◆ **Your goal**
From the top of the entries below through the line containing "Calculations on KYO₂", return every line exactly as written, please, and stop there.

◆ **Available data**

»»

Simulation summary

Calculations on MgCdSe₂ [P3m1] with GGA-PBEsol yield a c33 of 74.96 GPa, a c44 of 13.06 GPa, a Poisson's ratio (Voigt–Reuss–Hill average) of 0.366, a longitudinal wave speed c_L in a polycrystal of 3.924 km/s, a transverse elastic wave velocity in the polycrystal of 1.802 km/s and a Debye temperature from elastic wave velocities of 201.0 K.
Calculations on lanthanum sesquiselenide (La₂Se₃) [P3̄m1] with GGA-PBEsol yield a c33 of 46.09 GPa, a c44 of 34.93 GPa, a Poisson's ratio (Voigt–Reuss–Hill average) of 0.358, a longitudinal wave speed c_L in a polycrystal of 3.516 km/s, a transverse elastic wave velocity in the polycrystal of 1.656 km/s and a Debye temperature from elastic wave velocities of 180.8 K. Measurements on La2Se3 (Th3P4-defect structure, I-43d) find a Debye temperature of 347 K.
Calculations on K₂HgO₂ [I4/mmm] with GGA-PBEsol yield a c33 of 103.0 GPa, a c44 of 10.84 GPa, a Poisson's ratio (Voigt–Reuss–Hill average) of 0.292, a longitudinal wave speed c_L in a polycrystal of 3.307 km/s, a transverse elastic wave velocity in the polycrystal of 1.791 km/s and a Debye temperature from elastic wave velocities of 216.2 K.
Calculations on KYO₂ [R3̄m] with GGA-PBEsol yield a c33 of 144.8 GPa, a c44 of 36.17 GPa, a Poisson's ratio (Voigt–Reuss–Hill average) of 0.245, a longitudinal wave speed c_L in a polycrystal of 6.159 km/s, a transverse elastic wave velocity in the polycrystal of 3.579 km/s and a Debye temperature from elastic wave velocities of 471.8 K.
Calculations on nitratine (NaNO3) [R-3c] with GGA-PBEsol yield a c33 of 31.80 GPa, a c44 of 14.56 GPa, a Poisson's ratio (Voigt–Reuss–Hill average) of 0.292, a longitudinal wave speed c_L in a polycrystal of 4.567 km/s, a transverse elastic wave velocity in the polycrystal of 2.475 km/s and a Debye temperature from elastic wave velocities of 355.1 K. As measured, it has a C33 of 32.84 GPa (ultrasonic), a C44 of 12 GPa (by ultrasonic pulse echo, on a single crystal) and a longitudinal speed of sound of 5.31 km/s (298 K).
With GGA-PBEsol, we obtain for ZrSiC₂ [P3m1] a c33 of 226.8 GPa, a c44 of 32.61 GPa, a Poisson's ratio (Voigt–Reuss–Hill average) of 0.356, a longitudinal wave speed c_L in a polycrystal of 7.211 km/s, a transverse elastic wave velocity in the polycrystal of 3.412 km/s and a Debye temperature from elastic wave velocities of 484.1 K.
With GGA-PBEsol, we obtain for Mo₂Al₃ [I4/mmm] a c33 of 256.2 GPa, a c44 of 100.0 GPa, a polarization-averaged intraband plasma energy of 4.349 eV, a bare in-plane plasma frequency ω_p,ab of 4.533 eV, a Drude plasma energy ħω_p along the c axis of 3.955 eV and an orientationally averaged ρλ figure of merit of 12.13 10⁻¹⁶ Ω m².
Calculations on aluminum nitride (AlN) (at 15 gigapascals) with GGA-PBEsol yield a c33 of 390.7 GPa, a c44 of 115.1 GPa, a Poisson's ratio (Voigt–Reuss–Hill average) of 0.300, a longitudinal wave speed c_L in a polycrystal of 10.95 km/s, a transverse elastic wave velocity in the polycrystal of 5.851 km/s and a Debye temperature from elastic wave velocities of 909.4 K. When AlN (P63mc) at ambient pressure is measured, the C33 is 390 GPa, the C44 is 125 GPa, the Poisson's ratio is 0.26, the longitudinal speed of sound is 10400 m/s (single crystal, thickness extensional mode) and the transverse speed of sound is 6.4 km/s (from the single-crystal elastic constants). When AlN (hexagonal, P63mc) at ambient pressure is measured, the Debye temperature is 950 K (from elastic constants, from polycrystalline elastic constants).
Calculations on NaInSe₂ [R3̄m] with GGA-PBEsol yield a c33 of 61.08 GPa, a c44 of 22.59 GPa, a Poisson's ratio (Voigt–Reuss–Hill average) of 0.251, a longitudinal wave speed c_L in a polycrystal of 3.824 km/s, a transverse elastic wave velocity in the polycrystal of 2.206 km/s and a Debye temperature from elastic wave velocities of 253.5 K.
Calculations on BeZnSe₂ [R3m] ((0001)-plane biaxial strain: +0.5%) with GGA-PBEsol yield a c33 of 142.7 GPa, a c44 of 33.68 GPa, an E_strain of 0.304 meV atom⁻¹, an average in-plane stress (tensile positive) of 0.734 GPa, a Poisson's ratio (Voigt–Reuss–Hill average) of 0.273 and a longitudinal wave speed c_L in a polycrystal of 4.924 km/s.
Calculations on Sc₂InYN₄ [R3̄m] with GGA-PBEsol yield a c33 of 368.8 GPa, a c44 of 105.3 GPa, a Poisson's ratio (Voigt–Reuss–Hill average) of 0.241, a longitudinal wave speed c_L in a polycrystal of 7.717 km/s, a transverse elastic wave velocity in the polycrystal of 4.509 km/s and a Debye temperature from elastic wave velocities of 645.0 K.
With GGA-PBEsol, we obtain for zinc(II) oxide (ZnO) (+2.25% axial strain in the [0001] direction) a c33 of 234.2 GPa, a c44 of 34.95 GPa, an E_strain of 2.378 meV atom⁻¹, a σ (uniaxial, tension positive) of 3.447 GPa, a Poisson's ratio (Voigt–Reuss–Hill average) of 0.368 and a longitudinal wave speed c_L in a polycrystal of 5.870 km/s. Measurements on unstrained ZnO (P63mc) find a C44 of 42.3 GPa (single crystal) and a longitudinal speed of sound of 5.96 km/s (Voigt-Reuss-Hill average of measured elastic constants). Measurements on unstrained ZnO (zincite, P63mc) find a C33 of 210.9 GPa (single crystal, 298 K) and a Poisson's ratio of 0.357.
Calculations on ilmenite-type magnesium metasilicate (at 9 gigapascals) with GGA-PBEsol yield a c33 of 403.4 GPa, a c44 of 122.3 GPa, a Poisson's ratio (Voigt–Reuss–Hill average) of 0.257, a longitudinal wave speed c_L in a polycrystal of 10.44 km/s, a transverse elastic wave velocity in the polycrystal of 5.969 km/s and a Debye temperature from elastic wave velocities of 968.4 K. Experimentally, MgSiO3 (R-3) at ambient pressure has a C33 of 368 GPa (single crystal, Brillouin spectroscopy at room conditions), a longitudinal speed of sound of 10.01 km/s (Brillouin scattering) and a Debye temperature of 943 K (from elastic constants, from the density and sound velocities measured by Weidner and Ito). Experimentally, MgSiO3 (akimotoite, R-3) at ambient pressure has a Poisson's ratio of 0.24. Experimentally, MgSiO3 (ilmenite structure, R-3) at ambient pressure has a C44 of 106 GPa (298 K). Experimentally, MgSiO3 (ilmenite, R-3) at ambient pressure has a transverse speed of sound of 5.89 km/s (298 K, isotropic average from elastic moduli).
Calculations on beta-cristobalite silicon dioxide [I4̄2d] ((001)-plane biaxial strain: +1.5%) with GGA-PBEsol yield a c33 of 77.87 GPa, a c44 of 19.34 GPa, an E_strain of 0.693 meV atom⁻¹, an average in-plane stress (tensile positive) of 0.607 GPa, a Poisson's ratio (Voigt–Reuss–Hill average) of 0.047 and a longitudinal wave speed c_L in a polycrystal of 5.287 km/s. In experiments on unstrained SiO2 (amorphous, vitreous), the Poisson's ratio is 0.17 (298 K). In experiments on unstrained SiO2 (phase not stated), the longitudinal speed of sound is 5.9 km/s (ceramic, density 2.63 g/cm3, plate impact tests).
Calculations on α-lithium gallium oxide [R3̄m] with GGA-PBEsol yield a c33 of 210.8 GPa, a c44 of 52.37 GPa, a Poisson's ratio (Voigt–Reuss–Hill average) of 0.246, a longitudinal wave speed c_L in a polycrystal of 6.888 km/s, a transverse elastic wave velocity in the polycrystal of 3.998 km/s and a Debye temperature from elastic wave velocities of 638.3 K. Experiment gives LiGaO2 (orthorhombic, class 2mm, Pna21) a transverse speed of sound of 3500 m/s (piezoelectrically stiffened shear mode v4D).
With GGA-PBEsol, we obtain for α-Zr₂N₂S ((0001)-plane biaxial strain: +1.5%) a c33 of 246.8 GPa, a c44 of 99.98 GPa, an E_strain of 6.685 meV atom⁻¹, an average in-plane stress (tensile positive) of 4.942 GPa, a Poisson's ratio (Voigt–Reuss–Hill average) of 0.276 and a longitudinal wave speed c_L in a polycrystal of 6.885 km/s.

««

◆ **Response area**
Simulation summary

Calculations on MgCdSe₂ [P3m1] with GGA-PBEsol yield a c33 of 74.96 GPa, a c44 of 13.06 GPa, a Poisson's ratio (Voigt–Reuss–Hill average) of 0.366, a longitudinal wave speed c_L in a polycrystal of 3.924 km/s, a transverse elastic wave velocity in the polycrystal of 1.802 km/s and a Debye temperature from elastic wave velocities of 201.0 K.
Calculations on lanthanum sesquiselenide (La₂Se₃) [P3̄m1] with GGA-PBEsol yield a c33 of 46.09 GPa, a c44 of 34.93 GPa, a Poisson's ratio (Voigt–Reuss–Hill average) of 0.358, a longitudinal wave speed c_L in a polycrystal of 3.516 km/s, a transverse elastic wave velocity in the polycrystal of 1.656 km/s and a Debye temperature from elastic wave velocities of 180.8 K. Measurements on La2Se3 (Th3P4-defect structure, I-43d) find a Debye temperature of 347 K.
Calculations on K₂HgO₂ [I4/mmm] with GGA-PBEsol yield a c33 of 103.0 GPa, a c44 of 10.84 GPa, a Poisson's ratio (Voigt–Reuss–Hill average) of 0.292, a longitudinal wave speed c_L in a polycrystal of 3.307 km/s, a transverse elastic wave velocity in the polycrystal of 1.791 km/s and a Debye temperature from elastic wave velocities of 216.2 K.
Calculations on KYO₂ [R3̄m] with GGA-PBEsol yield a c33 of 144.8 GPa, a c44 of 36.17 GPa, a Poisson's ratio (Voigt–Reuss–Hill average) of 0.245, a longitudinal wave speed c_L in a polycrystal of 6.159 km/s, a transverse elastic wave velocity in the polycrystal of 3.579 km/s and a Debye temperature from elastic wave velocities of 471.8 K.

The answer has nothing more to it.